Any hope that Brexit might provide UK solicitors with an escape hatch from rigorous new EU requirements to report transactions to the tax authorities were dashed by HM Revenue and Customs yesterday. James Marshall, HMRC's policy lead for implementing the so-called DAC6 regime in the UK, told a packed event hosted by magic circle firm Freshfields that the UK remains legally obliged to adopt the measure on 1 July.
DAC6 imposes mandatory reporting of cross-border deals bearing the hallmarks of aggressive tax planning. However many questions remain about what transactions will have to be reported, the timetable of reporting and who will be liable for penalties. Solicitors have also raised concern that compliance could put them in breach of legal professional privilege.
Regulations implementing the directive, the International Tax Enforcement (Disclosable Arrangements) Regulations 2020, were laid in parliament on 13 January. However Marshall said that final guidance on compliance would not be ready until June following consultation on a draft expected for April or May. 'We need to get a bit more understanding that what we've done so far is right, before sharing it more widely,' he said.

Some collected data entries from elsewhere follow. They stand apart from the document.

Computed properties of Co2AgCu3 (P4/mmm)

This crystal was modelled from Pt2AgCu3 (P4/mmm) by replacing Pt by Co.

Method
The geometry is from r2SCAN (our DFT code, 500 eV cutoff) under symmetry constraints. Single-point runs followed with PBEsol+SOC (VASP). Values from PBEsol (our DFT code) and the machine-learned potential PET-OMat-S follow a separate relaxation.

Computing times, on virtual CPUs of a shared AMD EPYC server
Method | k-points | One run
r2SCAN (our DFT code) | 14×14×4 | 2.3 min on 1 CPU
PBEsol (our DFT code) | 14×14×4 | 70 s on 1 CPU
PBEsol+SOC (VASP) | 14×14×4 | not given
r2SCAN+rVV10 (our DFT code) | 14×14×4 | 72 s on 1 CPU
PET-OMat-S | n/a | under 1 s on 1 CPU
PBEsol+DMFT (w2dynamics) | 18×18×4 | not given
One run is the wall time to compute the 6-atom cell from scratch, at fixed geometry with those k-points, plus any analysis of its bands, orbitals and charges, which differs between methods. DMFT's k-points and times are for primitive cells, which can have fewer atoms, and one run covers its bands and all the iterations of its loop.

r2SCAN tends to overstate a metal's moments. The density of states is a broadened average over interpolated bands, and can be 20% or more from the value at the Fermi level itself. The spins were started parallel, and another order may lie lower.

Structure
The crystal is tetragonal (P4/mmm). Its primitive cell in extended XYZ format, in Å:
6
Lattice="2.5639 0 0 0 2.5639 0 0 0 11.2785" pbc="T T T"
Cu 1.282 1.282 0
Cu 1.282 1.282 3.556
Cu 1.282 1.282 7.722
Ag 0 0 5.639
Co 0 0 1.789
Co 0 0 9.49

Properties
Property | Method and value
Formation energy (eV/atom) | r2SCAN gives 0.193, PBEsol gives 0.209, PET-OMat-S gives 0.196
Spin moment per atom (μB) | r2SCAN gives 0.62, PBEsol gives 0.55, PBEsol+SOC gives 0.56
Volume per atom (Å³) | r2SCAN gives 12.36, PBEsol gives 11.98, PET-OMat-S gives 12.55
Density of states at E_F (states/eV per atom) | r2SCAN gives 0.45, PBEsol gives 0.91, PBEsol+SOC gives 0.95
Highest phonon at Γ (cm⁻¹) | PBEsol gives 269, PET-OMat-S gives 257

It has no band gap in r2SCAN. Dynamical mean-field theory (PBEsol+DMFT in w2dynamics; U = 7.3 eV and J = 0.88 eV on Co d) describes the paramagnet at 600 K. Such results depend on U and J. The paramagnet is a metal whose quasiparticles are damped, so its mass enhancement is rough. It has a mass enhancement of 5.6 and unscreened d moments of up to 1.4 μB.

Stability
At 0 K, r2SCAN finds it unstable against strain, though PBEsol finds no imaginary vibration at the zone centre. In r2SCAN it is unstable against its elements.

Crystal record: Pd3Zn8 (C2/m)

This crystal was derived from Au3Cu8 (C2/m) by replacing Cu by Zn, then replacing Au by Pd.

How was it computed?
Structure relaxed by PBEsol in a DFT program. Relaxed separately: the hybrid HSE06, the machine-learned potential PET-OMat-S and the hybrid HISS.

Computing times, on virtual CPUs of a shared AMD EPYC server
Method | k-points | One run
PBEsol | 10×10×4 | 88 s on 1 CPU
r2SCAN | 10×10×4 | 91 s on 1 CPU
HSE06 | 10×10×4 | 62 s on 12 CPUs
HISS | 10×10×4 | 66 s on 12 CPUs
PET-OMat-S | n/a | under 1 s on 1 CPU
One run is the wall time to compute the 11-atom cell from scratch, at fixed geometry with those k-points, plus any analysis of its bands, orbitals and charges, which differs between methods.

PBEsol: This metal's shear constants change too much with the k-mesh or smearing to give. HSE06 tends to make a metal's bands too wide and its moments too large, so a GGA is often nearer to measurement. HISS tends to make a metal's bands too wide and its moments too large, so a GGA is often nearer to measurement. HISS is a doubly range-separated hybrid on PBE, with exact exchange only at middle range. The density of states is a broadened average over interpolated bands, and can be 20% or more from the value at the Fermi level itself.

Where are the atoms?
{"space_group": "C2/m (No. 12)", "abc_angstrom": [8.799, 3.644, 9.659], "angles": [90, 103.39, 90], "sites": [["Zn", "4i", 0.1799, 0, 0.2743], ["Zn", "4i", 0.7276, 0, 0.0909], ["Zn", "4i", 0.3672, 0, 0.5435], ["Zn", "4i", 0.4549, 0, 0.1796], ["Pd", "2a", 0, 0, 0], ["Pd", "4i", 0.0958, 0, 0.644]]}

What is known of its stability?
At 0 K, PBEsol finds no imaginary vibration at the zone centre.

What does the calculation predict?
Property | Method and value
Formation energy (eV/atom) | PBEsol gives −0.380, HSE06 gives −0.467, PET-OMat-S gives −0.372
Volume per atom (Å³) | PBEsol gives 13.69, HSE06 gives 14.32, PET-OMat-S gives 14.51, HISS gives 14.16
Bulk modulus (GPa) | PBEsol gives 136, PET-OMat-S gives 111
Density of states within 0.4 eV of E_F (states/eV per atom) | PBEsol gives 0.26, HSE06 gives 0.22, HISS gives 0.21
Highest phonon at Γ (cm⁻¹) | PBEsol gives 207, PET-OMat-S gives 192

It has no band gap in PBEsol, and the states at the Fermi level are mainly Zn p and Zn s. It has none in HSE06 or HISS either.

Tom Shave, tax partner at accountants Smith & Williamson said this would not give firms time to prepare for 'a really challenging piece of legislation'. A survey of 50 law firms conducted by compliance software supplier VinciWorks, which organised the event, found a lack of HMRC guidance to be the biggest concern about DAC6.
On the question of who would be responsible for making reports, Marshall said that providers of services as well as promotors would be liable. 'The starting point is that everyone is an intermediary.'
However he offered a crumb of hope over the 'look-back' provision, which will require intermediaries to file reports of relevant transactions dating back to June 2018. In monitoring compliance, where the DAC6 directive is unclear and firms had to rely on yet-to-appear HMRC guidance, 'we will absolutely be taking that into account'.